As we've reported, podcasts are proliferating, spurring ad revenue in the process.

Additionally, Google has begun indexing spoken word within podcasts, meaning that podcasts are more accessible and searchable than ever before. 

What the Pulitzer announcement means for audio journalists

Anyone who has listened to a journalistic podcast like "This American Life" or "Serial" knows the depth of research and investigation that can go into their production.

That's why this announcement is so exciting for audio journalists and listeners alike. Because it's an experimental category, we should all hope that it goes well so that more audio journalists can be awarded with this distinguished award in the future. 

The announcement could also lead to more spectacular work from experienced and new journalists alike, as the Pulitzer name adds credibility to the medium.

By acknowledging the work of podcasters and radio journalists as serious journalism, the Pulitzer Board could give more journalists, publishers, and writers the incentive they need to shift their focus and resources toward journalism that's specifically designed for the podcast medium.

With over 750,000 podcasts currently available on Apple's platform, we could see a huge surge in 2020 as more reporters attempt to make their mark within the podcast space. 

Audio journalism is not the first experiment in Pulitzer history

While the announcement represents a new avenue for the Pulitzer Board as they expand beyond print, the new experimental category of "audio journalism" isn't the first of its kind. There have been several experiments, additions, and deletions throughout the history of the Pulitzer Prize.

For instance, in 1918, the board awarded the prize for "Newspaper History" for the first and only time to a couple of graduate students. They got rid of the "Correspondence Prize" in 1947. More recently, in 2007 the board changed the category of "Local Reporting" to "Beat Reporting." This was also the year when online reporting became eligible in most categories. 

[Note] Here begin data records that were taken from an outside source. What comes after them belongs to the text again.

the reaction CH3CH(CH2)OH* → CH3CH(CH)OH* + H* on Co(0001) / r2SCAN+rVV10//rev-vdW-DF2 (remark: the same calculation in rev-vdW-DF2 missed its lab check) / activation barrier from the adsorbed reactant 0.59 eV
adsorbate-free Ge(100) with buckled Ge-Ge dimers in a p(2×2) arrangement, surface Ge atom (bonded to 4 Ge, and to Hf of the adsorbate; 1.7 Å below the adsorbate-free surface's top heavy atom) beside the adsorbed product of the step HfCl4 → HfCl3* + Cl*, adsorbate coverage of 0.78 per nm² / r2SCAN on r2SCAN+rVV10 geometries (remark: the product may have lower forms) / Bader charge of Ge (ground state) -0.29 e / Bader charge of Ge (with the core hole, counting its charge) -0.57 e
Cl-covered Si0.75Ge0.25(001)-2×1, strained to the lattice of Si (−1.0%), reaction H2(g) + Cl* → H* + HCl(g) (exchange with a surface group; the two bonds swap partners) at a surface Si atom, 2.36 nm² cell / transition-state theory on RPBE//r2SCAN+rVV10 (remark: not checked against measurements; one random arrangement of the alloy) / log10 of the rate of crossing the barrier in s⁻¹ (from the gas at 1 Torr, per free site, 400 °C) -13.5 / log10 of the rate of crossing the barrier in s⁻¹ (from the gas at 1 Torr, per free site, 600 °C) -9.4 / log10 of the rate of crossing the barrier in s⁻¹ (from the gas at 1 Torr, per free site, 800 °C) -6.8 / log10 of the rate of crossing the barrier in s⁻¹ (from the gas at 1 Torr, per free site, 1000 °C) -5.0
rutile-type TiO2, (101) film at -0.5% biaxial strain, space group P21/c, the ideal rutile cell's axes, single domain at 0 K and fixed strain / LDA (remark: the same calculation in r2SCAN+rVV10 missed its lab check; functionals disagree over twofold along one direction; undoped rutile TiO2 comes out much too soft) / lowest principal static permittivity 173 / middle principal static permittivity 175 / highest principal static permittivity 287
the gas-phase reaction HfFCl3 → HfCl3 + F / a collision-limit estimate on CCSD(T)//PBE0-D3(BJ) (remark: not checked against measurements) / log10 of an upper bound on the high-pressure rate constant in s⁻¹ (200 °C) -56.5 / log10 of an upper bound on the high-pressure rate constant in s⁻¹ (300 °C) -43.7 / log10 of an upper bound on the high-pressure rate constant in s⁻¹ (400 °C) -34.8
cubic TiN (No. 225), migration of the helium interstitial / PBEsol on rescaled r2SCAN geometries (remark: not checked against measurements) / migration barrier for diffusion in three dimensions (without zero-point energy) 0.82 eV / migration barrier for diffusion in three dimensions (with zero-point energy from r2SCAN) 0.79 eV
the D022 Al3Ti(112) / 7.3 F atoms per nm² / D022 Al3Ti(112) junction, listed from the bottom up, close-packed rows parallel, the two leads twinned / r2SCAN + Landauer transport (remark: this method missed its lab check on sharp joins of pure metals; an idealized interface; a lower structure may exist) / specific resistance of one spin channel alone (spin up) 5.68 fΩ m² / specific resistance of one spin channel alone (spin down) 5.78 fΩ m²
cubic Al2Sc (No. 227), scandium self-interstitial, displacing one Al atom from its lattice site / r2SCAN + dilute-defect thermodynamics (remark: not checked against measurements) / effective formation energy at low temperature (stoichiometric crystal) 4.74 eV
the reaction star-C4* → CCC* + C* on Ni-terminated δ-Ni2Si(100) (axes b < a < c), star-C4: three bare carbon atoms around a fourth / harmonic transition-state theory on optB88-vdW//rev-vdW-DF2 (remark: the same calculation in rev-vdW-DF2 missed its lab check on barriers) / log10 of the backward rate constant in s⁻¹ (300 °C, per site at unit coverages) 5.0
V(O)H⁻ formation by electron attachment to gas-phase V(O)H2 with loss of a neutral hydrogen atom / B2GP-PLYP-D3(BJ)//ωB97X-D3(BJ) (remark: not checked against measurements) / thermochemical threshold energy at 0 K 1.35 eV
XeF2 on hydroxylated h-La2O3(0001) (10.0 OH/nm²), coverage 0.83 per nm², reacted: split into Xe (unbound) and 2 × F (on La), 2 Xe-F bonds opened / RPBE-D3//r2SCAN+rVV10 (remark: not checked against measurements; one of several forms of this termination; the surface is metastable, as it has a lower form; other products may be lower) / reactive adsorption energy from the gas (negative if exothermic) -4.03 eV
clean Ta(110), ordered monolayer of the thiol C2H6S (R-SH → RS* + ½ H2, R = ethyl), Γ = 4.35 molecules nm⁻², 1/cell / rev-vdW-DF2 (remark: this kind of calculation missed its lab check; such changes were mostly too negative) / change in work function on coating -2.37 eV
CH3OH* dissociation to CH3O* + H* at the (110) surface of molybdenum / harmonic transition-state theory on rev-vdW-DF2 (remark: this method missed its lab check on barriers) / log10 of the forward rate constant in s⁻¹ (200 °C) 11.6 / log10 of the forward rate constant in s⁻¹ (300 °C) 11.7 / log10 of the forward rate constant in s⁻¹ (400 °C) 11.9 / log10 of the backward rate constant in s⁻¹ (300 °C, per site at unit coverages) -2.0 / log10 of the reaction probability per collision from the gas (300 °C) 0.0
orthorhombic RuSb (No. 62) / r2SCAN (remark: not checked against measurements) / share of the Fermi surface area (open sheets) 92 % / share of the Fermi surface area (closed electron pockets) 7 %
amorphous InGaO_x (In/Ga = 3/1), O atom (bonded to 3 In; to 4 In without the defect; 3.43 Å from the defect) at an O vacancy (charge 0; the missing O was bonded to 1 In and 2 Ga; nearest metals Ga at 1.5 Å, In at 1.9 Å, Ga at 2.4 Å, Ga at 2.7 Å and Ga at 3.5 Å) / HSE06 on r2SCAN geometries (remark: such values missed their lab check; a learned potential made the glass) / quadrupole coupling C_Q of ¹⁷O 3.26 MHz
methylated amorphous SiO2 (a model of SiOCH), with 2.8 Si-CH3 and 1.4 OH per nm², SiCl4 adsorbed, 1.45 nm² cell / r2SCAN+rVV10 (remark: one patch of a glass that a learned potential made; the slab may have a lower form) / change in the cell's dipole moment on adsorption (positive if its positive end points outward) 0.01 e Å / zero-point correction to the adsorption energy 0.01 eV / harmonic entropy of adsorption (250 °C, 1 bar) -147 J/(mol K)
aqueous cleavage of the Si-O bond of Si(CH3)3-OSi(OH)3 (a cluster model of a silylated oxide or low-k film) by water (helped by H2SO4), reactants plus 3 explicit H2O, preformed etchant complex conc. 1 M, direct non-adduct route / ωB97M-V/SMD//B3LYP-D4 (remark: this method missed its lab check) / Gibbs energy barrier at 25 °C (largest rise from the reactants or any minimum reached first) 82.8 kJ/mol / log10 of the Eyring rate per bond in s⁻¹ (25 °C, 1 mol/L of preassociated etchant) -1.7
an extra Al atom in hydrogenated amorphous silicon carbonitride (SiCN:H) with 39% H, charge +3, Fermi level at mid-gap, mean over cells' lowest sites / r2SCAN+rVV10 on r2SCAN geometries (remark: not checked against measurements; the glass is a bond-switching model; the glass settled further in some cells) / solution energy (against bulk Al) 4.75 eV / solution energy (against a free Al atom) 1.01 eV
monoclinic (P21/c) Hf0.5Zr0.5O2 with Gd on 6.25% of the cation sites and compensating vacancies on 1.56% of the O sites, clamped to the polar phase's (111) plane at +3% biaxial strain, in its own lowest orientation, one quasi-random Hf15Zr15Gd2O63 cell / PBEsol (remark: not checked against measurements) / energy relative to the polar Pca21 film -42.2 meV per formula unit
isolated neutral Nb–Pd atom pair, lowest electronic state found, classical scattering, repulsive part of the potential, vs. center-of-mass energy / scalar-relativistic MP2 (remark: not checked against measurements; less sure, as one determinant describes the pair poorly) / momentum-transfer cross section (at 100 eV) 4.57 Å² / momentum-transfer cross section (at 300 eV) 3.04 Å² / momentum-transfer cross section (at 1000 eV) 1.79 Å² / momentum-transfer cross section (at 3000 eV) 0.957 Å²
a C dangling bond (backed by three Si) with added F near the interface of SiO2 on the polar faces of 4H-SiC (model 3), 0.9 Å into the 4H-SiC from interface 2, the C face, (000-1), of 4H-SiC against SiO2 / HSE06 (remark: one site in one model) / net spin moment (charge state 0) 0.00 μB / length of the F atom's shortest bond, to C (charge state 0) 1.427 Å / intrinsic atomic orbital (IAO) charge of the F atom (charge state 0) -0.32 e
clean W(110), ordered monolayer of the phosphonic acid C6H7O3P (R-PO(OH)2 → RPO3H* + ½ H2, R = phenyl), Γ = 3.54 molecules nm⁻², 1/cell / rev-vdW-DF2 (remark: this kind of calculation missed its lab check) / monolayer thickness (from the uncoated surface's top atom to the molecules', not counting H) 6.9 Å
rutile TiO2 supercell (16 formula units) containing 1 oxygen vacancy and 2 Al substituting for Ti, lowest-energy config. found, (101) film, ε_biaxial = +1%, SG P1 / LDA (remark: not checked against measurements; the rutile cell can't hold a distortion that may lower it; for one orientation of the dopants) / strain energy relative to the stress-free cell 6.6 meV per formula unit / mean in-plane stress (positive if tensile) 3.4 GPa
amorphous InGaZnO4, O atom (bonded to 1 In and 2 Ga; 2.37 Å from the defect) at an O vacancy (charge 0; the missing O was bonded to 3 In and 1 Ga; nearest metals Ga at 1.4 Å, In at 1.9 Å, In at 2.2 Å, In at 2.6 Å and Ga at 3.4 Å) / r2SCAN (remark: such values missed their lab check; a learned potential made the glass) / quadrupole coupling C_Q of ¹⁷O 6.24 MHz / field-gradient asymmetry η 0.36
isolated neutral Zn–W atom pair, positive sign corresponds to δ+ on W, lowest electronic state obtained / scalar-relativistic r2SCAN / dipole moment (2.4 Å apart) 0.60 D
amorphous GaZnO_x (Ga/Zn = 1/1), Ga atom (neighbours O at 1.80, 1.83 and 1.87 Å; nearest metal Zn at 2.65 Å; 1.49 Å from the defect) with the most spin in its sphere at an O vacancy (charge +1; the missing O was bonded to 1 Ga and 2 Zn; nearest metals Ga at 1.5 Å, Zn at 2.1 Å, Zn at 2.2 Å, Ga at 2.9 Å and Ga at 3.2 Å) / r2SCAN (remark: a learned potential made the glass; this form is never the stable one in HSE06) / net s spin on the atom (in its PAW sphere) 0.057 electrons / net p spin on the atom (in its PAW sphere) 0.079 electrons / net d spin on the atom (in its PAW sphere) 0.016 electrons
amorphous In-Ga-Zn-O (In:Ga:Zn = 1:3:6), Zn atom (bonded to 4 O; to 5 O without the defect; 3.51 Å from the defect) at an O vacancy holding one H (charge -1; as H on metal; the missing O was bonded to 1 Ga and 3 Zn; nearest metals Zn at 1.4 Å, Zn at 1.4 Å, Zn at 1.6 Å, Zn at 3.4 Å and Zn at 3.4 Å) / LAK on r2SCAN geometries (remark: such values missed their lab check; a learned potential made the glass; metals trap two of the electrons, and in HSE06 such forms are almost never as stable as charge +1) / quadrupole coupling C_Q of ⁶⁷Zn -26.8 MHz
the gas-phase dissociation AlH2(iPr) → AlH2 + iPr / r2SCAN-D4//ωB97X-D3(BJ) (remark: not checked against measurements) / bond dissociation energy at 0 K 2.68 eV
the gas-phase dissociation AlCl(PH3) → Al(PH3) + Cl / r2SCAN-D4//ωB97X-D3(BJ) (remark: not checked against measurements) / bond dissociation energy at 0 K 4.82 eV
bare RuAl(110), C atom (bonded to 2 H, C and Zn, and to Ru of the surface; one of 2 alike) of intact adsorbed ZnEt2, coverage 1.00 per nm² / RPBE ΔSCF on r2SCAN+rVV10 geometries (remark: not checked against measurements; at best metastable, as a reacted form is lower) / core-level C 1s binding-energy shift (relative to C bonded to 2 H, C and Zn in gaseous ZnEt2, after adding the adsorbate-free surface's work function) -1.14 eV
the gas-phase dissociative ionization e⁻ + GaMe(vinyl) → Ga(vinyl)⁺ + CH3 + 2 e⁻ / PBE0-D3(BJ)//ωB97X-D3(BJ) (remark: not checked against measurements) / thermochemical threshold energy at 0 K 9.20 eV
NH3 adsorbed on the Si/Ti termination of Ti5Si3(0001) / detailed balance with unit sticking on r2SCAN+rVV10//rev-vdW-DF2 (remark: the same calculation in rev-vdW-DF2 missed its lab check on binding energies; run without spin, with rev-vdW-DF2's change with spin added; the program warned about an electronic state) / log10 of the desorption rate constant in s⁻¹ (200 °C) 2.0 / log10 of the desorption rate constant in s⁻¹ (300 °C) 4.3 / log10 of the desorption rate constant in s⁻¹ (400 °C) 5.9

The category of "audio reporting" is the 15th current journalism Pulitzer Prize category for 2020. 

Reactions to the announcement

While podcast enthusiasts (including myself) are excited that our favorite hosts now have the opportunity to be publicly recognized with a distinguished award for their hard work, not everyone is thrilled with the announcement. The most criticism comes from radio journalists who argue that, contrary to what a lot of people think, "Serial" didn't invent audio journalism in 2014. 

The fact that it has taken so long for the Pulitzer Board to recognize audio journalism as a category worthy of the prestigious award is rubbing some radio journalists the wrong way. 

For instance, in response to the announcement, radio show host Kai Ryssdal tweeted "Puh Leez. We've been here the whole damn time."

Will podcasters outshine radio hosts? Or will the first-ever audio journalism Pulitzer go to a radio journalist who focuses on non-fiction stories? We'll have to wait to find out.

Pulitzer submissions will open December 16 and close January 24. Winners, as usual, will be announced in April. Entries for the new audio journalism category "must be submitted without preroll advertising," per the Pulitzer Board.